– 2010 Nike Coach of the Year Manual. Self-recommending. The two articles on Alabama’s defense — one by Kirby Smart, the other by Saban himself — are alone worth the price.
– The Upside of Irrationality: The Unexpected Benefits of Defying Logic at Work and at Home, by Dan Ariely. I just ordered this and it is, of course, self-recommending. The Kindle edition is a bit pricey for an e-version, but I guess we have Steve Jobs and the iPad to thank for that. In any event, Ariely’s new book looks like a worthwhile successor to his earlier great work, Predictably Irrational.
– The Big Short: Inside the Doomsday Machine, by Michael Lewis. Worth the read, as everything by Lewis is. My only complaint was, as someone who had read most of his magazine pieces in Portfolio, Vanity Fair, and so on, that I found a lot of overlap with those earlier pieces. But the overlap stopped around 80 pages in, and at that point the narrative took off — funny, insightful, and easy to read. It’s also quite timely: the trades described in the SEC’s complaint against Goldman Sachs take a very similar form to the trades described in Lewis’s book (though obviously Lewis doesn’t claim to know what Goldman was telling the people they did their trades with). Plus the Kindle edition is finally out.

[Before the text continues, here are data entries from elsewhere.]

{"formula": "C₈H₈BrNO₂", "sg": "P2₁", "case": "under an applied pressure of 4 GPa", "xc": "HSE06+D3(BJ)", "computed minimum direct energy gap [eV]": 3.494}
{"formula": "C₁₆H₁₂N₈O₂", "sg": "P1̄", "xc": "HSE06+D3(BJ)", "computed minimum direct energy gap [eV]": 3.031}
{"formula": "RuN₃O₃Cl", "sg": "P6₃mc", "xc": "HSE06+D3", "computed minimum direct energy gap [eV]": 2.326, "hole eff. mass (directional harmonic avg.) [m₀]": 2.109}
{"formula": "C₃HClTe₃", "sg": "P2₁/c", "case": "under an applied pressure of 2 GPa", "xc": "DSH", "computed minimum direct energy gap [eV]": 1.702}
{"formula": "Ba₂ZnS₃", "sg": "Pnma", "expt.": "band gap 3.18 eV (powder, optical absorption spectrum)", "xc": "GW (G₀W₀@r2SCAN)", "computed minimum direct energy gap [eV]": 3.188}
{"formula": "antimony sulfide", "sg": "R3̄c", "expt.": "Sb2S3 (Pnma): smallest direct gap 1.72 eV (single crystal, direct, optical absorption)", "xc": "LDA", "computed minimum direct energy gap [eV]": 1.063}
{"formula": "Sn3Pb3STe5", "sg": "Cm", "case": "-2.4% biaxial strain in the (001) plane", "xc": "HSE", "computed minimum direct energy gap [eV]": 0.792, "elastic strain energy [meV atom⁻¹]": 7.782, "average of the two in-plane principal stresses (tension taken as positive) [GPa]": -1.596}
{"formula": "C₂H₂N₂S", "sg": "Pnma", "xc": "B3PW91", "computed minimum direct energy gap [eV]": 3.571}
{"formula": "CaS₂C₂O₆F₆", "sg": "R3̄", "case": "+2.4% biaxial (0001) strain at constant perpendicular cell length", "xc": "HSE06+D3(BJ)", "computed minimum direct energy gap [eV]": 8.603}
{"formula": "NaScS₂", "sg": "P6₃/mmc", "xc": "optB88-vdW", "computed minimum direct energy gap [eV]": 2.274}
{"formula": "NaLiZnO2", "sg": "P3m1", "case": "-1.2% uniaxial strain along [0001]", "xc": "r²SCAN", "computed minimum direct energy gap [eV]": 2.346}
{"formula": "K₂MgCl₂I₂", "sg": "I4/mmm", "case": "under an applied pressure of 0.5 GPa", "xc": "MN12-SX", "computed minimum direct energy gap [eV]": 4.856, "median optical transition energy [eV]": 9.162}
{"formula": "MgSnSi₂O₆", "sg": "R3̄", "xc": "EV93", "computed minimum direct energy gap [eV]": 2.904}
{"formula": "Ga3Al5Sb7As", "sg": "R3m", "xc": "HSE", "computed minimum direct energy gap [eV]": 0.812}
{"formula": "Ga₂F₃", "sg": "C2/m", "case": "under an applied pressure of 16 GPa", "xc": "HSE", "computed minimum direct energy gap [eV]": 3.500}
{"formula": "LiCdAlTe₃", "sg": "Cm", "xc": "MVS", "computed minimum direct energy gap [eV]": 2.496}
{"formula": "C₂₂H₁₂S₂", "sg": "P2₁", "xc": "vdW-DF-cx", "computed minimum direct energy gap [eV]": 1.466}
{"formula": "enargite-type copper selenophosphate", "expt.": "band gap 1.4 eV (powder, 295 K, diffuse reflectance)", "xc": "r²SCAN", "computed minimum direct energy gap [eV]": 0.339}
{"formula": "Sr₃In₂O₆", "sg": "I4/mmm", "case": "biaxially strained by +0.75% in the (001) plane", "xc": "LAK", "computed minimum direct energy gap [eV]": 2.293}
{"formula": "CuNCO", "sg": "Cm", "case": "uniaxially strained by +1.2% along [010]", "xc": "HSE", "computed minimum direct energy gap [eV]": 4.325}
{"formula": "CsGeBiI₆", "sg": "P312", "xc": "HISS", "computed minimum direct energy gap [eV]": 3.453, "Hill shear modulus [GPa]": 3.57, "isotropic Young's modulus in the Voigt–Reuss–Hill (VRH) scheme [GPa]": 9.49, "elastic constant C11 [GPa]": 17.69, "elastic constant C12 [GPa]": 8.78, "elastic constant C13 [GPa]": 6.96}
{"formula": "Pd₂TeSeS₂", "sg": "P1", "case": "biaxially strained by -1% in the (001) plane", "xc": "r²SCAN", "computed minimum direct energy gap [eV]": 1.008}
{"formula": "Sr₂ZrTiO₆", "sg": "P4/mmm", "xc": "GW (G₀W₀@r2SCAN)", "computed minimum direct energy gap [eV]": 3.997}
{"formula": "SrCaSnPbTe₄", "sg": "P2/m", "case": "uniaxially strained by +3% along [010]", "xc": "LDA (VWN)", "computed minimum direct energy gap [eV]": 1.073}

– Lords of Finance: The Bankers Who Broke the World, by Liaquat Ahamed. A wonderful narrative following the world’s most prominent central bankers from the end of World War I up until World War II — from the United States, Germany, France, and Great Britain. Ahamed gracefully mixes history with personality while he describes the blunders these men made, first while operating under the system of post-WWI reparations and second by hewing the gold standard despite all the evidence. (With John Maynard Keynes frequently appearing as gadly, before of course he had actually invented Keynesian economics.) It took me a bit to finish this as I put it down a few times and got busy but I highly recommend it.

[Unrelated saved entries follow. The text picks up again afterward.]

NiSc in Pm$\bar{3}$m, at 4 GPa by r²SCAN+rVV10 => calculated VBM–CBM gap 0.00 eV
beta-trilithium antimonide, under uniaxial strain of +0.8% in the [110] direction by DFT (PBE) => hole conductivity effective mass (directional harmonic mean) 0.281 mₑ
[PET-OMAD-S (machine-learned potential)] zinc-blende CdTe, uniaxially strained by +1.2% along [111]: volume = 34 Å3/atom [experiment: unstrained CdTe (F-43m): volume = 34.01 Å³/atom (diffraction)]
[PBE+D3(BJ)] TaWSSe3 (P3m1), biaxial ε_∥ = -0.75%, (0001) plane: volume = 20 Å3/atom
[MACE-MPA-0 (machine-learned potential)] TaNbP2 (Pmm2), uniaxially strained by -2% along [010]: volume = 15 Å3/atom
[PET-MAD-S 1.6 (machine-learned potential)] W2CrMoO12 (Imm2), under 16 GPa: volume = 12 Å3/atom
[PET-MAD-S 1.6 (machine-learned potential)] KLaZrTiO6 (I-4), biaxial ε_∥ = +1.5%, (001) plane: volume = 13 Å3/atom
[GGA-PBE] HfSi3C2Ge2 (P3m1), under 12 GPa: volume = 14 Å3/atom
[RPBE] Be2Ta (Fd-3m), at 9 GPa: volume = 11 Å3/atom
[r²SCAN] MoAl5 (P6322), uniaxially strained by +2% along [0001]: volume = 15 Å3/atom [experiment: unstrained MoAl5 (P6322): volume = 15.43 Å³/atom (diffraction)]
[MS2] GaAlP2 (R3m): volume = 20 Å3/atom
[SevenNet-l3i5 (machine-learned potential)] tetragonal SrSnO3, biaxial ε_∥ = -3%, (100) plane: volume = 13 Å3/atom [experiment: unstrained SrSnO3 (Pnma): volume = 13.13 Å³/atom (diffraction)]
[rigid-ion Morse (force field)] SrTiO3 (Amm2) (remark: doubtful): volume = 12 Å3/atom [experiment: SrTiO3 (Pm-3m): volume = 11.91 Å³/atom (diffraction)]
[LDA] SiSn (P-6m2): volume = 26 Å3/atom
[rigid-ion Morse (force field)] GeSi2O6 (C2): volume = 14 Å3/atom
[PET-OMAD-S (machine-learned potential)] Na2TaNbO6 (R3), uniaxially strained by +0.5% along [0001]: volume = 12 Å3/atom
[LDA] antifluorite K2O: volume = 20 Å3/atom [experiment: volume = 22.22 Å³/atom (diffraction)]
[MACE-MPA-0 (machine-learned potential)] Ag2PdSn (F-43m): volume = 18 Å3/atom
[GGA-PBE] CsBiZr2O6 (P4/mmm): volume = 15 Å3/atom
[GGA-PBEsol] LiNbO3 (Cc), under 12 GPa: volume = 10 Å3/atom [experiment: LiNbO3 (R3c) at ambient pressure: volume = 10.62 Å³/atom (300 K, diffraction)]
[PET-OMat-S (machine-learned potential)] NbZr2O6 (P-3m1), -1% biaxial strain in the (11-20) plane: volume = 11 Å3/atom
[r²SCAN] GeO2 (Fm-3m): volume = 9 Å3/atom [experiment: GeO2 (P42/mnm): volume = 9.26 Å³/atom (diffraction)]
[MACE-MPA-0 (machine-learned potential)] α-BiFeO3, under 4 GPa: volume = 13 Å3/atom [experiment: BiFeO3 (R3c) at ambient pressure: volume = 12.46 Å³/atom (298 K, diffraction)]
[PBE+D3(BJ)] BiVSe4 (P-6m2), biaxial ε_∥ = +0.5%, (0001) plane: volume = 23 Å3/atom
[PET-OMat-S (machine-learned potential)] Ti4Nb4Si5Ge3 (Pm), uniaxially strained by +1.5% along [100]: volume = 16 Å3/atom
[GGA-PBEsol] ZrGeSi2O8 (C2/m), +1.6% biaxial strain in the (001) plane: volume = 10 Å3/atom
[LDA] Ga2TeSe (P-6m2), biaxial ε_∥ = +2.4%, (0001) plane: volume = 27 Å3/atom
[r²SCAN] SnSi7 (Amm2): volume = 22 Å3/atom
[PET-OMAD-S (machine-learned potential)] SnGe3 (P3m1): volume = 26 Å3/atom
[GGA-PBEsol] GeSi3O8 (P-4): volume = 15 Å3/atom
[GGA-PBEsol] Y2GeSiO7 (Cm), uniaxially strained by +2% along [001]: volume = 14 Å3/atom
[MACE-MPA-0 (machine-learned potential)] SrZrO3 (P4mm): volume = 15 Å3/atom [experiment: SrZrO3 (Pnma): volume = 13.79 Å³/atom (diffraction)]
[r²SCAN] anatase-type ZrO2: volume = 14 Å3/atom [experiment: ZrO2 (P21/c): volume = 11.73 Å³/atom (298 K, diffraction)]
[GGA-PBEsol] CuAl2O4 spinel (remark: not the ground state): volume = 9 Å3/atom [experiment: volume = 9.33 Å³/atom (diffraction)]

crystal	symmetry	system	method	average DOS within approximately ±0.2 eV of the Fermi level [states/eV per atom]
monoclinic Y₃Cu₄Zn₂	C2/m, no. 12	(010) surface, t_film = 6.4 Å	r2SCAN	0.625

compound; space group; case; method; result
AgSbSe2; R-3m, no. 166; constrained to the AgAsSe2 lattice; GGA-PBE; "mean density of states in a window of roughly ±0.2 eV centred on EF 0.189 states/eV per atom; average Fermi velocity 6.090 10⁵ m/s"
iridium boride Ir2B3; C2/m, no. 12; uniaxial strain ε = +0.75% along [001]; GGA-PBE; mean density of states in a window of roughly ±0.2 eV centred on EF 0.315 states/eV per atom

First-principles data

[HSE06@PBE] Y2Se2HI [Pmm2, orthorhombic], biaxial ε_∥ = +3%, (010) plane: calculated band gap = 1.12 eV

– 12 Modern Philosophers, edited by Christopher Belshaw and Gary Kemp. This is book is not exactly self-recommending: it’s a collection of introductory but nonetheless academic essays about, well, twelve modern philosophers. From the introduction: “There are 12 philosophers represented here, all writing in English, and all of them active in the last third of the twentieth century…. They are all highly important figures in philosophy now: widely read, initiators of debate. Are they the top 12 philosophers of our time? Of course we make no such claim. But were someone to give a list of, say, the 20 key players, then, probably, the 12 here would be among them.” So far so good for me; the essays on Quine, Rawls, and Rorty were good, but I am admittedly deficient in the ways of analytic philosophers, and the non-linear nature of a book of essays by different people is both a good thing (can jump around), and a bad thing (some essays drag, and little incentive to move on to the next one after finishing the last).

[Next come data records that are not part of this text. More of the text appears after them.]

{"compound": "gas-phase dissociation InCl2(SMe) → InCl(SMe) + Cl", "method": "CCSD(T)//ωB97X-D3(BJ)", "remark": "not checked against measurements", "D_0 [eV]": 3.78}
{"compound": "cubic copper (Cu)", "space_group": "Fm-3m", "system": "exchange of a solute Ga atom with a neighboring Cu vacancy, hop length 2.53 Å, hop vector (0, 0.5, 0.5) in units of the lattice vectors a, b, c", "method": "r2SCAN", "remark": "not checked against measurements", "energy barrier E_b [eV]": 0.56}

DFT results

## (110)-oriented zinc-blende gallium(III) nitride surface (F-43m), 6.4 Å slab
PBEsol results
calculated E_gap: 1.6 eV
observed: bulk GaN (zincblende, F-43m): band gap = 3.27 eV (direct)

## NbSn2S4Se2 (Cm), free-standing 2D crystal, 1 ML
PBE+D3(BJ) results
calculated E_gap: 0.0 eV

## (0001)-oriented D019 Fe3Ge surface, 6.2 Å slab
PBE results
calculated E_gap: 0.0 eV

## (100)-oriented FeSeS surface (Pmn21), 3.5 Å slab
PBE results
remark: doubtful
calculated E_gap: 0.0 eV

## orthorhombic germanium monosulfide, free-standing 2D crystal, 1 ML
HSE06@PBE results
calculated E_gap: 2.4 eV
observed: GeS (Pnma): band gap = 1.6 eV (nanostructure, 60 layers, absorption edge)

## BiSbSTe2 (R3m), free-standing 2D crystal, 1 ML
LDA (VWN) results
calculated E_gap: 1.1 eV

## Ca2Mn3O8 (C2/m)
PBEsol results
calculated E_gap: 0.8 eV

## KSb2 (C2/m)
HSE06@PBE results
calculated E_gap: 0.7 eV

## 1T-HfS2 (P-3m1), sheet, 4 layers
HSE06@PBE results
calculated E_gap: 2.0 eV
observed: HfS2 (P-3m1): band gap = 1.96 eV (n-type)

## SnGeO4 (P21/c), (010) surface, 9.8 Å film
HSE06@PBE results
calculated E_gap: 2.8 eV

## C (carbon) (R-3m), free-standing 2D crystal, number of layers: 5
rev-vdW-DF2 results
remark: doubtful: so small a gap may close between the k-points
calculated E_gap: 0.0 eV
observed: C (graphene, P6/mmm): band gap = 0.26 eV (monolayer, film, epitaxial graphene on SiC, substrate-induced gap)

## (001)-oriented rutile stannic oxide surface, 6.4 Å slab
PBE0@PBE results
calculated E_gap: 3.2 eV
observed: bulk SnO2 (P42/mnm): band gap = 3.6 eV (bulk)

## (110)-oriented Cd2SSe surface (P4/mmm), 8.3 Å slab
LDA results
calculated E_gap: 0.0 eV

## Ga5P2As2Sb (Imm2), (100) surface, 8.0 Å film
HSE06+D3(BJ)-ATM results
calculated E_gap: 1.3 eV

## Mg2HfTiO6 (P4/mmm)
PBEsol results
calculated E_gap: 1.2 eV

## Rh2S3 (rhodium sesquisulfide) (R-3c), (0001) facet, 10.6 Å slab
PBEsol results
calculated E_gap: 0.3 eV
observed: bulk Rh2S3 (orthorhombic, Pbcn): band gap = 0.8 eV (thermal gap)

– Blood Meridian: Or the Evening Redness in the West, by Cormac McCarthy. Brutal and haunting, McCarthy’s writing is something like if you made Nabokov use Ernest Hemingway’s sentence structures. I’m not sure I want to borrow McCarthy’s dark worldview (or his lack of commas), but it’s a great read. And, if it means anything, Harold Bloom considers it one of the best books of the 20th century and a work of “genius.”